Even as a self-love coach, she certainly felt the pressure. Anna, of Curvy Yoga, also felt the pull. ”When I was planning my wedding 8 years ago, I definitely felt that pressure to ‘get in shape.’”
So what do you do?
I asked Mara and Anna for their expert advice. Both of their work focuses on helping women nourish ourselves and practice kindness and compassion. Plus, they’ve gone through the process of planning a wedding and stayed true to themselves and their relationships.
1. Keep practicing self-care. ”In planning a wedding steeped deeply in self-love, make sure that you are creating space to be very kind and gentle with yourself,” Mara says. “Getting married can be overwhelming on many levels, and allowing ourselves time and opportunity to move slowly or take space for self-care can go a long way in keeping our sanity.”
For instance, that might mean carving out time for activities that feed you emotionally and spiritually. It also might mean saying no to certain engagements or projects, and really preserving your boundaries.
2. Be a smart consumer. “The weight loss industry has been clever in targeting us when we’re most vulnerable, like when planning a wedding [and] getting ready for ‘bathing suit season.’ This isn’t because it’s *actually* a good time to go on a diet, but rather that it’s a good time for them to make money,” Anna says.

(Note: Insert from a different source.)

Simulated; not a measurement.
{"formula": "Ga2GeSe6", "space_group": "C2/c", "property": "relaxed structure and formation energy", "method": {"name": "r²SCAN+rVV10", "program": "dft", "known_error": "On crystals of molecules or chains in our tests, it missed measured formation enthalpies by 0.07 eV per atom and volumes by 3% on average. Its competing phases and elements may have used any of our builds. Put on one zero, their energies agreed within 0.13 meV per atom in nine of ten, but about one magnetic run in fifty ended in another state."}, "notes": ["The hull is built from a list of measured and predicted phases of these elements, in the same method. Most of those were relaxed by a learned potential and then loosely by DFT, which in a few left the potential's cell as it was.", "A label such as Se1 counts that element's sites, in the structure's order.", "The formation energy is relative to α-Ga, diamond Ge and trigonal Se.", "Our list of phases has no other structure of this formula, so none was compared.", "The gap in r²SCAN+rVV10 is typically 20 to 30% too narrow, by our tests."], "caution": "Some of these results are doubtful; see the notes after them.", "structure": {"cell": {"a": 11.463, "b": 16.368, "c": 5.704, "beta": 108.71}, "sites": [["Ga", "8f", 0.2159, 0.1537, 0.4686], ["Ge", "4e", 0, 0.3415, 0.25], ["Se", "8f", 0.0753, 0.0806, 0.1472], ["Se", "8f", 0.117, 0.2673, 0.6209], ["Se", "8f", 0.1577, 0.4162, 0.1695]], "relaxed_in": "r²SCAN+rVV10", "before_relaxation": {"source": "a calculated one from the Alexandria database", "space_group": "C2/c", "cell": {"a": 11.437, "b": 15.849, "c": 7.162, "beta": 109.71}, "sites": [["Ga", "8f", 0.2164, 0.1495, 0.4714], ["Ge", "4e", 0, 0.3458, 0.25], ["Se", "8f", 0.087, 0.0705, 0.194], ["Se", "8f", 0.1001, 0.2684, 0.5619], ["Se", "8f", 0.1724, 0.4204, 0.2184]]}}, "values": {"formation_energy_eV_per_atom": -0.403, "energy_above_hull_meV_per_atom": 84, "cohesive_energy_eV_per_atom": 3.33, "band_gap_eV": 1.71, "gap_is_direct": false, "least_direct_gap_eV": 1.77, "density_g_per_cm3": 4.49, "volume_Å3_per_atom": 28.16, "magnetic_order": "none", "dimensions_of_bonding": 1, "is_polar": false, "nearest_neighbours_Å": {"Ga–Se": 2.34, "Ge–Se": 2.35}, "neighbours": {"Ga": "4 Se at 2.34 to 2.50 Å [GaSe₄ tetrahedron, angles 98 to 120°]", "Ge": "4 Se (2 at 2.35 and 2 at 2.43 Å) [GeSe₄ tetrahedron, angles 101 to 120°]", "Se1": "1 Ga at 2.34 Å and 1 Se at 2.38 Å (Ga–Se–Se 92°)", "Se2": "1 Ge at 2.43 Å and 2 Ga at 2.48 and 2.50 Å", "Se3": "1 Ge at 2.35 Å and 1 Ga at 2.40 Å (Ge–Se–Ga 83°)"}, "shortest_distances_of_other_pairs_Å": {"Ga–Ge": 3.14, "Ga–Ga": 3.24}, "lowest_mixture_of_other_formulas": [{"formula": "Ga2Se3", "space_group": "Cc", "share_of_atoms": 0.556, "formation_energy_eV_per_atom": -0.694, "structure_is_from": "the Materials Project"}, {"formula": "GeSe2", "space_group": "I-42d", "share_of_atoms": 0.333, "formation_energy_eV_per_atom": -0.301, "structure_is_from": "the Materials Project"}, {"formula": "Se", "share_of_atoms": 0.111}], "energy_above_that_mixture_meV_per_atom": 84}, "notes_on_the_results": {"notes": ["DFT reaches this structure both by itself and after a learned potential has taken the relaxation's first steps. No distortion of lower symmetry was looked for, except any that an order of spins or orbitals brings, so the crystal may be unstable against one.", "The crystal's relaxation moved far from the starting structure.", "Through its 4 Se, Ga shares edges with 1 Ga and 1 Ge, and a corner with 1 Ge. Through its 4 Se, Ge shares edges with 2 Ga, and corners with 2 Ga.", "The strongest bonds, judged by their lengths, form chains, and the shortest contact between those is Se–Se at 3.30 Å.", "No moments survive from a start with parallel spins.", "The band gap is indirect, from a point near k = (0.17, 0, −0.15) to the zone-boundary point k = (0.5, 0.5, −0.5). The least direct gap lies at a point near k = (0.38, 0, −0.14). Here k is in the reciprocal axes of the conventional cell."]}, "run_times": {"relaxation_and_ground_state": ["The learned potential PET-MAD, first guess at the structure, which DFT may not use (18 atoms): 16 s on 4 vCPUs (AMD EPYC).", "r²SCAN+rVV10 single point, 2 runs (18 atoms, 24 k-points, spin-polarised): 13 s each on 16 vCPUs (AMD EPYC).", "r²SCAN+rVV10 relaxation, 5 runs (18 atoms): from 9 s (24 k-points, 2 steps) to 28 s (24 k-points, 11 steps) on 16 vCPUs (AMD EPYC), summing to 85 s.", "r²SCAN+rVV10 single point with band energies, 3 runs (18 atoms, 24 k-points): from 9 s (bands at 11 k-points) to 23 s (bands at 71 k-points) on 16 vCPUs (AMD EPYC), summing to 50 s.", "Together these used 44 vCPU-minutes."]}}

3. Focus on your priorities as a couple. Mara also suggests getting clear on what’s most important to you in planning your wedding. With your partner, come up with three priorities, which will be “your guiding light” during the process. “Remember, your wedding day is about you and your sweetheart, who, presumably knows exactly what you look like and loves you for it already.”
4. Move your body. For Mara movement is key. “If I were going to re-do my wedding, the one thing that I would make an absolute priority is moving my body every day. Not because I wanted to ‘look good for the big day,’ but because getting married is a big, exciting, and enormously overwhelming event in your life.”
Exercise gets us out of our heads and reduces our anxiety and stress levels, she says. “Plug into active ways that you can love and support yourself, so that your overall emotional experience of your big day will be grounded deeply in love and care for yourself.”
5. Focus on how you want feel. According to Anna,”Rather than turning your attention to the external rules of a diet, focus on the internal — feeling how you want to feel.”
And remember to keep coming back to the significance and purpose of the event: your relationship. Your wedding day is about your love and commitment. It’s about becoming a family, and having fun.
So even though the pressures are real, consider shifting your perspective to the joyous event and what it signifies.
As Anna says, “I wanted my wedding and wedding planning time to be about love and celebration — not forcing myself to change for some arbitrary and external reason. Needless to say, I’m happy I went with love!”